The shocking assertion will be that most statistics in most scientific papers has errors. —Charles Geyer

Pre-lecture materials

Read ahead

Before class, you can prepare by reading the following materials:

Statistical programming, Small mistakes, big impacts by Simon Schwab and Leonhard Held
Reproducible Research: A Retrospective by Roger Peng and Stephanie Hicks

Acknowledgements

Material for this lecture was borrowed and adopted from

http://users.stat.umn.edu/~geyer/Sweave/
http://users.stat.umn.edu/~geyer/repro.pdf
https://rdpeng.github.io/Biostat776
Reproducible Research: A Retrospective by Roger Peng and Stephanie Hicks

Learning objectives

At the end of this lesson you will:

Know the difference between replication and reproducibility
Identify valid reasons why replication and/or reproducibility is not always possible
Identify the type of reproducibility
Identify key components to enable reproducible data analyses

Introduction

From a young age, we have learned that scientific conclusions should be reproducible. After all, isnʻt that what the methods section is for? We are taught to write methods sections so that any scientist could, in theory, repeat the experiment with the idea that if the phenomenon is true, they should obtain comparable results and more often than not should come to the same conclusions.

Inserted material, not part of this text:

["Al", 0.8799, 0.3492, 0.496], ["N", 0.6362, 0.7914, 0.63], ["N", 0.4779, 0.2649, 0.9419], ["Al", 0.1398, 0.2592, 0.709], ["N", 0.2848, 0.8723, 0.9594], ["Al", 0.2052, 0.0751, 0.8897], ["Al", 0.6968, 0.3334, 0.8389], ["N", 0.9999, 0.2221, 0.9483], ["N", 0.2405, 0.8588, 0.7664], ["Al", 0.3271, 0.9437, 0.8446], ["Al", 0.2458, 0.7252, 0.9448], ["Al", 0.8151, 0.6294, 0.9327], ["Al", 0.507, 0.819, 0.6509], ["N", 0.8501, 0.1541, 0.6421], ["Al", 0.3772, 0.6462, 0.7227], ["Al", 0.3965, 0.8971, 0.4769], ["Al", 0.9306, 0.7389, 0.8384], ["Al", 0.0584, 0.9146, 0.8639], ["Al", 0.0094, 0.3293, 0.5534], ["Al", 0.3266, 0.7213, 0.6601], ["Al", 0.862, 0.8646, 0.9259], ["N", 0.0596, 0.5239, 0.7276], ["Al", 0.0037, 0.5805, 0.5501], ["N", 0.4401, 0.2266, 0.8694], ["N", 0.234, 0.3472, 0.7364], ["N", 0.9745, 0.0119, 0.6836], ["Al", 0.5731, 0.2449, 0.9007], ["Al", 0.6533, 0.4631, 0.9129], ["N", 0.8115, 0.0054, 0.9266], ["Al", 0.0248, 0.7385, 0.9121], ["N", 0.625, 0.572, 0.7442], ["N", 0.2176, 0.8753, 0.5601], ["N", 0.1686, 0.185, 0.667], ["Al", 0.8495, 0.9333, 0.5587], ["N", 0.1628, 0.4462, 0.66], ["N", 0.412, 0.8809, 0.4285], ["N", 0.8311, 0.9578, 0.6075], ["Al", 0.1228, 0.0354, 0.6709], ["Al", 0.5074, 0.4317, 0.6327], ["N", 0.7739, 0.3814, 0.6156], ["N", 0.1448, 0.6446, 0.9756], ["N", 0.7349, 0.2893, 0.4878], ["Al", 0.8751, 0.3153, 0.8825], ["Al", 0.2338, 0.2368, 0.546], ["N", 0.3983, 0.4983, 0.7221], ["Al", 0.6678, 0.1975, 0.744], ["N", 0.6266, 0.4494, 0.8154], ["Al", 0.1893, 0.5269, 0.823], ["N", 0.9122, 0.5899, 0.8357], ["Al", 0.3383, 0.2983, 0.8394], ["Al", 0.6527, 0.0363, 0.9412], ["Al", 0.6999, 0.4587, 0.7691], ["Al", 0.5737, 0.5378, 0.5498], ["N", 0.7677, 0.0323, 0.8303], ["N", 0.757, 0.7615, 0.933], ["N", 0.5545, 0.9287, 0.9511], ["N", 0.5989, 0.4103, 0.6728], ["N", 0.5268, 0.4736, 0.4971], ["N", 0.1714, 0.4417, 0.9411], ["N", 0.6172, 0.0998, 0.8957], ["N", 0.0344, 0.7368, 0.4661], ["N", 0.9396, 0.8193, 0.8816], ["Al", 0.7674, 0.7139, 0.5583], ["N", 0.18, 0.0004, 0.8429], ["Al", 0.6672, 0.3126, 0.5856], ["N", 0.7317, 0.9776, 0.6856], ["Al", 0.1068, 0.3317, 0.4862], ["Al", 0.8698, 0.6282, 0.6422], ["N", 0.0206, 0.3774, 0.8835], ["Al", 0.241, 0.7451, 0.5266], ["N", 0.7301, 0.1873, 0.5668], ["N", 0.8438, 0.4366, 0.7619], ["Al", 0.8339, 0.0942, 0.6902], ["N", 0.6753, 0.4302, 0.5515], ["N", 0.5234, 0.8535, 0.5036], ["N", 0.6206, 0.0412, 0.6244], ["Al", 0.8859, 0.9755, 0.8027], ["N", 0.7426, 0.6011, 0.6688], ["N", 0.6102, 0.3453, 0.7476], ["N", 0.072, 0.0141, 0.9084], ["Al", 0.1207, 0.0997, 0.8084], ["N", 0.1867, 0.2239, 0.4643], ["Al", 0.7473, 0.441, 0.663], ["Al", 0.4232, 0.9072, 0.9258], ["N", 0.1637, 0.7948, 0.9045], ["Al", 0.4869, 0.0724, 0.7343], ["N", 0.1527, 0.3578, 0.5342], ["Al", 0.4985, 0.8109, 0.8473], ["N", 0.3704, 0.7136, 0.5551], ["Al", 0.1023, 0.6082, 0.4789], ["N", 0.2324, 0.9574, 0.6937], ["N", 0.3481, 0.0296, 0.4947], ["N", 0.5571, 0.5486, 0.8905], ["Al", 0.4528, 0.125, 0.5176], ["Al", 0.1022, 0.9798, 0.5687], ["N", 0.0111, 0.6238, 0.6592], ["Al", 0.3606, 0.2313, 0.9132], ["Al", 0.7152, 0.9359, 0.7364], ["Al", 0.3007, 0.7956, 0.5938], ["N", 0.9612, 0.6001, 0.9192], ["N", 0.5274, 0.5613, 0.6035], ["Al", 0.5054, 0.8181, 0.7213], ["Al", 0.6502, 0.3981, 0.5042], ["Al", 0.5784, 0.6964, 0.7733], ["Al", 0.0926, 0.8792, 0.7762], ["Al", 0.5977, 0.0442, 0.6751], ["N", 0.8199, 0.1886, 0.7304], ["N", 0.5234, 0.2999, 0.6045], ["Al", 0.4819, 0.0735, 0.8715], ["Al", 0.4716, 0.647, 0.9148], ["N", 0.4943, 0.7919, 0.898], ["N", 0.3869, 0.3456, 0.6619], ["Al", 0.5437, 0.3281, 0.7932], ["N", 0.0866, 0.4707, 0.4649], ["N", 0.5371, 0.6775, 0.9601], ["Al", 0.2477, 0.0074, 0.7453], ["N", 0.1004, 0.5156, 0.5885], ["N", 0.9748, 0.9856, 0.5419], ["N", 0.9045, 0.6958, 0.5376], ["Al", 0.5843, 0.9673, 0.5339], ["N", 0.7495, 0.5057, 0.9481], ["N", 0.3946, 0.3414, 0.7928], ["N", 0.967, 0.1144, 0.805], ["Al", 0.1183, 0.1808, 0.6168], ["N", 0.4373, 0.7399, 0.7576], ["Al", 0.3809, 0.5918, 0.5872], ["Al", 0.3195, 0.7421, 0.79], ["N", 0.8908, 0.3894, 0.678], ["Al", 0.1227, 0.8545, 0.4678], ["N", 0.3512, 0.1117, 0.7504], ["Al", 0.4986, 0.747, 0.5364], ["N", 0.6573, 0.1326, 0.9808], ["Al", 0.3975, 0.3921, 0.5066], ["N", 0.4871, 0.9456, 0.6937], ["N", 0.1776, 0.0963, 0.5386], ["Al", 0.8029, 0.4741, 0.5757], ["N", 0.2076, 0.2254, 0.8145], ["Al", 0.5194, 0.2743, 0.6732], ["Al", 0.6539, 0.6445, 0.6256], ["N", 0.9812, 0.2415, 0.51], ["N", 0.6294, 0.2151, 0.8122], ["N", 0.7751, 0.765, 0.468], ["N", 0.2384, 0.6915, 0.6998], ["N", 0.1444, 0.6001, 0.8658], ["N", 0.8765, 0.1669, 0.8813], ["Al", 0.698, 0.1768, 0.5192], ["Al", 0.004, 0.5346, 0.8717], ["N", 0.392, 0.1034, 0.6422], ["Al", 0.2169, 0.0908, 0.4818], ["N", 0.5793, 0.7043, 0.8227], ["Al", 0.588, 0.5697, 0.8427], ["Al", 0.9452, 0.1008, 0.9206], ["Al", 0.3058, 0.9951, 0.5439], ["N", 0.0891, 0.0061, 0.47], ["N", 0.6188, 0.0416, 0.7588], ["N", 0.2479, 0.2691, 0.5989], ["Al", 0.141, 0.5853, 0.632], ["N", 0.3554, 0.4666, 0.5581], ["Al", 0.0798, 0.6588, 0.7107], ["N", 0.4499, 0.0278, 0.5609], ["Al", 0.5479, 0.4576, 0.7198], ["Al", 0.2009, 0.826, 0.7179], ["Al", 0.2404, 0.5052, 0.8967], ["Al", 0.0239, 0.094, 0.5126], ["N", 0.279, 0.5881, 0.7883], ["Al", 0.3375, 0.4626, 0.7677]]}, "structure_after_r2scan": {"lattice_angstrom": [[12.272, 0.0, 0.0], [0.0, 12.272, 0.0], [0.0, 0.0, 36.442]], "sites_fractional": [["Ga", 0.0272, 0.0365, 0.4201], ["Ga", 0.2573, 0.2955, 0.4282], ["Ga", 0.9816, 0.4606, 0.4224], ["Ga", 0.2868, 0.7831, 0.4217], ["Ga", 0.4764, 0.9775, 0.4015], ["Ga", 0.7565, 0.3018, 0.431], ["Ga", 0.4635, 0.4739, 0.439], ["Ga", 0.7566, 0.7529, 0.4171], ["Sb", 0.1254, 0.3752, 0.3763], ["Sb", 0.3687, 0.146, 0.3809], ["Sb", 0.1269, 0.8812, 0.3801], ["Sb", 0.3775, 0.6192, 0.3861], ["Sb", 0.6117, 0.3855, 0.3858], ["Sb", 0.869, 0.1424, 0.3861], ["Sb", 0.6378, 0.8741, 0.3732], ["Sb", 0.8848, 0.6201, 0.3813], ["Ga", 0.0004, 0.2483, 0.3372], ["Ga", 0.2546, 0.0081, 0.3377], ["Ga", 0.9998, 0.7506, 0.3376], ["Ga", 0.2521, 0.5037, 0.338], ["Ga", 0.5029, 0.2547, 0.3381], ["Ga", 0.7638, 0.0103, 0.3369], ["Ga", 0.4962, 0.7424, 0.3381], ["Ga", 0.7477, 0.5016, 0.3397], ["Sb", 0.125, 0.125, 0.2947], ["Sb", 0.375, 0.375, 0.2947], ["Sb", 0.125, 0.625, 0.2947], ["Sb", 0.375, 0.875, 0.2947], ["Sb", 0.625, 0.125, 0.2947], ["Sb", 0.875, 0.375, 0.2947], ["Sb", 0.625, 0.625, 0.2947], ["Sb", 0.875, 0.875, 0.2947], ["Ga", 0.0, 0.0, 0.2526], ["Ga", 0.25, 0.25, 0.2526], ["Ga", 0.0, 0.5, 0.2526], ["Ga", 0.25, 0.75, 0.2526], ["Ga", 0.5, 0.0, 0.2526], ["Ga", 0.75, 0.25, 0.2526], ["Ga", 0.5, 0.5, 0.2526], ["Ga", 0.75, 0.75, 0.2526], ["Sb", 0.125, 0.375, 0.2105], ["Sb", 0.375, 0.125, 0.2105], ["Sb", 0.125, 0.875, 0.2105], ["Sb", 0.375, 0.625, 0.2105], ["Sb", 0.625, 0.375, 0.2105], ["Sb", 0.875, 0.125, 0.2105], ["Sb", 0.625, 0.875, 0.2105], ["Sb", 0.875, 0.625, 0.2105], ["Ga", 0.0, 0.25, 0.1684], ["Ga", 0.25, 0.0, 0.1684], ["Ga", 0.0, 0.75, 0.1684], ["Ga", 0.25, 0.5, 0.1684], ["Ga", 0.5, 0.25, 0.1684], ["Ga", 0.75, 0.0, 0.1684], ["Ga", 0.5, 0.75, 0.1684], ["Ga", 0.75, 0.5, 0.1684], ["Sb", 0.125, 0.125, 0.1263], ["Sb", 0.375, 0.375, 0.1263], ["Sb", 0.125, 0.625, 0.1263], ["Sb", 0.375, 0.875, 0.1263], ["Sb", 0.625, 0.125, 0.1263], ["Sb", 0.875, 0.375, 0.1263], ["Sb", 0.625, 0.625, 0.1263], ["Sb", 0.875, 0.875, 0.1263], ["Ga", 0.0017, 0.9991, 0.0859], ["Ga", 0.2535, 0.2427, 0.0803], ["Ga", 0.9961, 0.5007, 0.0815], ["Ga", 0.2516, 0.7445, 0.0846], ["Ga", 0.4983, 0.9983, 0.0824], ["Ga", 0.7456, 0.2572, 0.0832], ["Ga", 0.5003, 0.4959, 0.0825], ["Ga", 0.7516, 0.7488, 0.0823], ["Sb", 0.1165, 0.368, 0.0379], ["Sb", 0.3807, 0.1174, 0.0338], ["Sb", 0.121, 0.8682, 0.0449], ["Sb", 0.3584, 0.6061, 0.0402], ["Sb", 0.6101, 0.364, 0.0368], ["Sb", 0.8767, 0.1242, 0.0446], ["Sb", 0.6184, 0.8652, 0.0403], ["Sb", 0.8721, 0.6234, 0.0352], ["Ga", 0.9902, 0.2365, 0.9966], ["Ga", 0.279, 0.9449, 0.0031], ["Ga", 0.02, 0.7451, 0.996], ["Ga", 0.2117, 0.506, 0.9904], ["Ga", 0.5237, 0.217, 0.9841], ["Ga", 0.7079, 0.0417, 0.0124], ["Ga", 0.4966, 0.7211, 0.003], ["Ga", 0.7268, 0.497, 0.9955], ["N", 0.0869, 0.0382, 0.7569], ["Al", 0.8749, 0.3003, 0.6324], ["N", 0.2487, 0.8063, 0.4776], ["N", 0.4449, 0.714, 0.6817], ["N", 0.0337, 0.8036, 0.7263], ["Al", 0.4763, 0.1017, 0.6036], ["N", 0.0712, 0.0379, 0.6153], ["Al", 0.1871, 0.495, 0.5471], ["Al", 0.7352, 0.107, 0.6055], ["N", 0.478, 0.9705, 0.8326], ["Al", 0.1234, 0.3885, 0.6117], ["Al", 0.848, 0.1735, 0.8298], ["Al", 0.9409, 0.9157, 0.7182], ["N", 0.6351, 0.7952, 0.7327], ["Al", 0.6521, 0.7986, 0.4991], ["Al", 0.0915, 0.3057, 0.9208], ["N", 0.9796, 0.8625, 0.8137], ["N", 0.3055, 0.6274, 0.9108], ["N", 0.8407, 0.9478, 0.7522], ["N", 0.3655, 0.2592, 0.5288], ["N", 0.8319, 0.3276, 0.8293], ["N", 0.0062, 0.2916, 0.6027], ["Al", 0.3407, 0.9773, 0.6626], ["N", 0.8673, 0.3923, 0.4461], ["Al", 0.0537, 0.5454, 0.9462], ["N", 0.5771, 0.093, 0.5025], ["N", 0.985, 0.8283, 0.9538], ["Al", 0.2344, 0.7124, 0.8714], ["N", 0.901, 0.4478, 0.5396], ["Al", 0.8639, 0.3317, 0.7259], ["Al", 0.0026, 0.4799, 0.6805], ["Al", 0.0739, 0.4129, 0.7545], ["Al", 0.6766, 0.6703, 0.7092], ["N", 0.3502, 0.854, 0.6318], ["N", 0.7069, 0.8813, 0.5389], ["N", 0.2051, 0.2161, 0.9061], ["N", 0.2569, 0.656, 0.6163], ["N", 0.1363, 0.6225, 0.5241], ["Al", 0.6059, 0.0503, 0.809], ["Al", 0.747, 0.0645, 0.8799], ["N", 0.3482, 0.3878, 0.4544], ["Al", 0.3778, 0.3287, 0.5747], ["N", 0.3382, 0.0073, 0.8928], ["Al", 0.9543, 0.1413, 0.7537], ["N", 0.7711, 0.6205, 0.5959], ["N", 0.0066, 0.2793, 0.736], ["Al", 0.6959, 0.9191, 0.6349], ["Al", 0.1057, 0.3367, 0.8394], ["Al", 0.281, 0.2402, 0.7697], ["Al", 0.5947, 0.7938, 0.9344], ["N", 0.236, 0.4144, 0.8545], ["N", 0.68, 0.3352, 0.8857], ["Al", 0.8909, 0.7417, 0.4889], ["N", 0.6136, 0.6773, 0.5353], ["Al", 0.113, 0.9038, 0.9367], ["N", 0.3191, 0.7906, 0.8375], ["Al", 0.8918, 0.4549, 0.804], ["N", 0.0542, 0.4354, 0.804], ["Al", 0.2775, 0.4246, 0.691], ["Al", 0.9246, 0.0334, 0.6312], ["Al", 0.3022, 0.2253, 0.6457], ["N", 0.558, 0.1636, 0.7051], ["Al", 0.8642, 0.3529, 0.4951], ["N", 0.6175, 0.7944, 0.6276], ["N", 0.4693, 0.2673, 0.9398],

But how repeatable is modern science? Many experiments are now so complex and so expensive that repeating them is not practical. However, it is even worse than that. As datasets get larger and analyses become ever more complex, there is a growing concern that even given the data, we still cannot necessarily repeat the analysis. This is called “the reproducbility crisis”.

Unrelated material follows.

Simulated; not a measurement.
{"formula": "Mn2RhTe6", "space_group": "P-31m", "property": "Bader charges", "method": {"name": "r²SCAN+rVV10, with Bader's analysis of the density", "program": "our DFT code", "known_error": "In our tests on over 100 crystals, our DFT code's and VASP's mean charges of an element differed by 0.01 e in the median, and by about 0.3 e at most, in perchlorates, where our DFT code's match a calculation with all the electrons."}, "notes": ["A Bader charge is not an oxidation state: in a salt it's usually smaller, and in an alloy it also counts how the atoms share the space.", "Our own script averages the atoms' charges, and gives any maximum of the density on a bond between two like atoms of a non-metal or metalloid to those atoms.", "Electrons between the atoms, as in an electride, count as an atom's unless the density has a maximum there.", "The values leave out spin–orbit coupling.", "The remaining notes are on the crystal's structure and ground state.", "r²SCAN+rVV10 can give a metal moments that are too large, or that the real one lacks, and can choose the wrong order."], "structure": {"cell": {"a": 6.844, "c": 5.699}, "sites": [["Mn", "2c", "1/3", "2/3", 0], ["Rh", "1a", 0, 0, 0], ["Te", "6k", 0.3286, 0, 0.2497]], "relaxed_in": "r²SCAN+rVV10", "starting_structure": "a calculated one from the Alexandria database"}, "values": {"mean_charges_e": {"Mn": 0.83, "Rh": -0.14, "Te": -0.25}, "mean_basin_volumes_Å3": {"Mn": 12.4, "Rh": 17.6, "Te": 31.4}}, "ground_state": {"method": "r²SCAN+rVV10", "program": "our DFT code", "energy_above_hull_meV_per_atom": 26, "magnetic_order": "antiferromagnetic"}, "run_times": {"this_property": ["Our DFT code, r²SCAN+rVV10 single point with Bader charges (18 atoms, 320 k-points, spin-polarised): 55 s on 16 vCPUs (AMD EPYC)."]}}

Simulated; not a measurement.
{"formula": "Pb2(BO3)Br", "space_group": "P321", "property": "point defect", "of": {"defect": "interstitial Br"}, "method": {"name": "r²SCAN supercell at one k-point, searched from several starting structures in PBEsol, corrected for its size, and set against HSE06's band edges", "program": "VASP 6.6.1, with our DFT code for the band edges and the permittivity, and pydefect 0.10.1 for the correction", "known_error": "This sort of defect wasn't checked systematically, but donors' levels deeper than 0.1 eV were 0.4 eV from measured ones on average, and anion vacancies' 0.6 eV, and localised holes were up to 0.8 eV too deep; formation energies were 0.5 eV off for Schottky and Frenkel pairs, nearly all in halides, and a like calculation of neutral oxygen vacancies was 0.8 eV off."}, "notes": ["Charges from +1 to −1 were calculated, in a supercell of 56 atoms whose images lie 10.0 Å apart. There, at one mean-value k-point, away from Γ, VASP relaxed ten defect structures with PBEsol, and then, with r²SCAN, the best at each charge that the defect held. A relaxation stops, often at its first step in the second functional, once it is predicted to gain under 4 meV more in the first or 8 meV in the second, and that gain is counted. One that runs out of steps may have up to 50 meV left. The size correction (after Kumagai and Oba) uses a static permittivity of 10.9 to 14.5 by axis.", "Only its likeliest places were calculated, so a lower one may have been missed. Only the nearest neighbours are listed, so longer bonds may be left out. In such a compound of Pb, HSE06's gap may be too wide as well as too narrow, and the levels' depths err with it. The edges' error also passes into the formation energies of charged states, and of those with a shallow or localised carrier.", "The remaining notes are on the crystal's structure and ground state.", "The gap in r²SCAN is typically 20 to 30% too narrow, by our tests.", "With spin–orbit coupling a gap in r²SCAN is usually too narrow, so it needn't be nearer the real one than the gap without."], "caution": "Some of these results are doubtful; see the notes after them.", "values": {"host_band_gap_eV": 4.29, "stable_charges": null, "transition_levels": [{"charges": "0/-1", "above_valence_band_eV": 1.08, "below_conduction_band_eV": 3.21, "kind": "hole localised at the defect"}], "formation_energy_with_fermi_level_at_valence_band_top_eV": {"0": 1.88, "-1": 2.96}, "formation_energy_with_fermi_level_in_mid_gap_eV": 0.82, "growth_for_these_energies": {"favours_the_defect": "most", "chemical_potentials_from_elements_at_0_K_eV": {"Br": -1.08}, "in_equilibrium_with": ["Br₂ gas at 1000 K and 1 bar"]}, "opposite_growth": {"chemical_potentials_from_elements_at_0_K_eV": {"Br": -1.99}, "in_equilibrium_with": ["elemental Pb", "solid Pb₂B₂O₅ from the Materials Project", "solid Pb₆O(BO₃)₃Br from the Materials Project"], "adds_to_formation_energy_eV": 0.91}, "unpaired_electrons": {"0": 1, "-1": 0}, "capture_of_a_carrier": {"charge_before": 0, "captures": "electron", "zero_phonon_line_eV": 3.2, "relaxation_energy_eV": 1.61, "mean_phonon_energy_meV": null, "huang_rhys_factor": null, "classical_barrier_to_nonradiative_capture_eV": null, "emission_peak_if_radiative_eV": 1.6, "emission_width_at_300_K_eV": 0.7}}, "structure": {"cell": {"a": 4.99, "c": 6.79}, "sites": [["Pb", "2d", "1/3", "2/3", 0.21], ["B", "1a", 0, 0, 0], ["O", "3e", 0.7238, 0, 0], ["Br", "1b", 0, 0, 0.5]], "relaxed_in": "r²SCAN", "starting_structure": "a calculated one from the Open Quantum Materials Database"}, "ground_state": {"method": "r²SCAN", "program": "our DFT code", "energy_above_hull_meV_per_atom": 0, "magnetic_order": "none"}, "notes_on_the_results": {"notes": ["Aligned by the mean electrostatic potential, HSE06's valence-band top lies 0.37 eV below r²SCAN's, and its conduction-band bottom 0.21 eV above r²SCAN's, whose gap is 3.70 eV with the supercell's settings. These values leave out spin–orbit coupling, which narrows the ground state's gap by 0.37 eV. Unless it is said below, a deep level stays put while those edges move, so its depth changes by that edge's shift.", "At the level (0/−1) the hole is localised on a pair of Br that were 3.48 Å apart. Its energy is taken from the orbital that it empties, in the distorted cell with that orbital filled, since r²SCAN would spread it out, and moves with the valence-band top from r²SCAN to HSE06. It isn't known whether the defect can turn positive, since no starting structure put a second hole into the first one's distortion.", "At a charge of −1, it has 4 Pb at 3.01 to 3.21 Å, 3 O at 3.18 Å and 3 Br at 3.48 Å. At a charge of 0 the defect has the localised hole. It is shared by two Br, which close from 3.48 to 2.80 Å and hold 45% of its orbital each.", "From its element at 0 K, whatever else that would form, it costs 1.08 eV less.", "At a charge of 0 the defect can capture an electron from the conduction-band bottom, which frees 3.20 eV. The atoms then rearrange, by 20.3 amu^½ Å in mass-weighted distance, and give 1.61 eV to phonons, so the emission peaks at 1.60 eV. Of that relaxation, 0.34 eV is the correction for the cell's size, mostly for the ions' polarisation beyond it. The motion and its forces are only those within the cell. An atom moves by 1.5 Å or more, so that distance is too long if a like site lies nearer. By the forces that set off that motion, the phonons' mean energy is 23 meV, and so the Huang–Rhys factor is 70. That makes the band 0.45 eV wide at half its height in the cold, and 0.70 eV at 300 K. The two states' parabolas cross 0.40 eV up, which is the classical barrier to capture without light. Any error in HSE06's gap passes into these energies. One pair of parabolas doesn't describe so long a move, so the phonons' energy, the Huang–Rhys factor and the barrier can't be trusted. The electron is taken from its band's edge, though by this method it first traps itself in this crystal, by 0.35 eV, which would lower the zero-phonon line by as much. In our tests in GaN, this method's emission peaks were 0.15 to 0.9 eV too low.", "At a charge of +1, r²SCAN's own state would be stable. It is left out, since this method can't put a further hole's energy on the same footing as the trapped first one's, so the defect may well turn positive.", "These further numbers aren't settled. A state at a charge of +1 isn't counted, since this method can't put a further, loosely held hole on the same footing as the trapped first one. If it is counted, then by r²SCAN's own states, at +1, 0 and −1, without the trapped one, (+1/−1) lies 0.73 eV above the valence-band top.", "A separate search, for the crystal's doping limits, found this defect lower, with a formation energy at the valence-band top of 1.50 eV at a charge of +1. So which charges are stable isn't settled, nor is any level or energy that this undercuts. By this method a hole also traps itself in the perfect crystal, by 0.38 eV, so no more than the rest of its depth binds it to the defect.", "These numbers aren't settled, and are only for information. The charges that came out stable are 0 and −1.", "Br₂ and O₂ are taken as no richer than at 1000 K and 1 bar, and all else is at 0 K. With the Fermi level less than 1.32 eV below the conduction-band bottom its energy is below zero, so it would form until it had pushed the Fermi level back."]}, "run_times": {"this_property": ["Our DFT code, r²SCAN single point, 2 runs (7 atoms): 6 s (100 k-points) and 17 s (288 k-points) on 4 vCPUs.", "Our DFT code, HSE06 single point with band energies (7 atoms, 36 k-points, bands at 1 k-point): 14 s on 16 vCPUs (AMD EPYC).", "Our DFT code, r²SCAN single point with band energies (7 atoms, 144 k-points, bands at 4 k-points): 11 s on 4 vCPUs (Intel Xeon).", "Our DFT code, r²SCAN DFPT Γ-point phonons, permittivity and Born charges with their ground state (7 atoms, 100 k-points, further k-points of its own for the field's response): 33 s on 16 vCPUs (Intel Xeon).", "pydefect, finite-size charge corrections, 23 runs: 2 to 4 s each on 4 vCPUs (AMD EPYC), summing to 68 s.", "Its runs, timed or not, include those on the perfect crystal, and any on an element, but not those behind its hull of competing phases."]}}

Recently, there has been a lot of discussion of reproducibility in the media and in the scientific literature. The journal Science had a special issue on reproducibility and data replication.

https://www.science.org/toc/science/334/6060

Take for example a recent study by the Crowdsourced Replication Initiative (2022). It was a massive effort by 166 coauthors published in PNAS to test repeatability:

73 research teams from around the world analyzed the same social science data.
They investigated the same hypothesis: that more immigration will reduce public support for government provision of social policies.
Together they fit 1261 statistical models and came to widely varying concluisons.
A meta-analysis of the results by the PIs could not explain the variation in results. Even after accounting for the choices made by the research teams in designing their statistical tests, 95% of the total variation remained unexplained.
The authors claim that “a hidden universe of uncertainty remains.”

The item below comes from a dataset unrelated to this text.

value that we could use for amorphous Ta–N, Ta–Si–N, Ti–Si–N, W–N or a carbide. In 32 scored cases in metallic glasses the same barrier was on average 53% off, and too low in all. So these single hops' barriers and rates shouldn't be taken for those of long-range diffusion. No solution energy was checked.", "known_errors": "Sites differ, so in nitrides and carbides a case's mean solution energy has a standard error of about 0.24 eV (34% of its typical size), and its mean barrier one of 0.23 eV (18%). In other hosts those are 0.16 eV (26%) and 0.18 eV (16%). A missed path leaves a barrier too high, and a missed site leaves a solution energy too high and usually its barrier too low. The later rounds of the search lowered the first round's top by over 0.1 eV in 161 of 791 voids. In 5% of hops the motion across the top is chiefly the host's, so the barrier of the guest's own step may differ. In 15 cases, a search twice as hard from another seed moved 90 solution energies by a mean of 0.24 eV (31% of their mean size): 22 down and 14 up by over 0.1 eV, and at worst by 2.0. It moved 88 barriers by a mean of 0.29 eV (22% of their mean size): 22 down and 24 up by over 0.1 eV, and at worst by 2.5. It moved those 15 cases' mean barriers by a mean of 0.16 eV (12% of their mean size). Going from the one k-point to the mesh moved 1309 barriers of voids and vacancies by a mean of 0.05 eV (5% of their mean size), and a 3×3×3 mesh then moved 16 voids' barriers by a mean of 0.02 eV (1% of their mean size). VASP's r²SCAN, on the same structures, differed from 23 barriers by a mean of 0.005 eV (0.5% of their mean size). The test of a top's order left 13 voids' barriers unchanged, 12 of them in metallic glasses.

Source: Breznau et al., 2022

This should be very disturbing. It was very disturbing to me! Greyer notes that the meta-analysis did not investigate how much of the variability of results was due to outright error. He furthermore notes that while the meta-analysis was done in a reproducibly, the original 73 analyses were not. What does he mean?

Some of the issues from a statisticianʻs perspective

Greyer provides nine ideas worth considering:

Most scientific papers that need statistics have conclusions that are not actually supported by the statistical calculations done, because of
1. mathematical or computational error,
2. statistical procedures inappropriate for the data, or
3. statistical procedures that do not lead to the inferences claimed.
Good computing practices — version control, well thought out testing, code reviews, literate programming — are essential to correct computing.
Failure to do all calculations from raw data to conclusions (every number or figure shown in a paper) in a way that is fully reproducible and available in a permanent public repository is, by itself, a questionable research practice.
Failure to do statistics as if it could have been pre-registered is a questionable research practice.
Journals that use P < 0.05 as a criterion of publication are not scientific journals (publishing only one side of a story is as unscientific as it is possible to be).
Statistics should be adequately described, at least in the supplementary material.
Scientific papers whose conclusions depend on nontrivial statistics should have statistical referees, and those referees should be heeded.
Not all errors are describable by statistics. There is also what physicists call systematic error that is the same in every replication of an experiment. Physicists regularly attempt to quantify this. Others should too.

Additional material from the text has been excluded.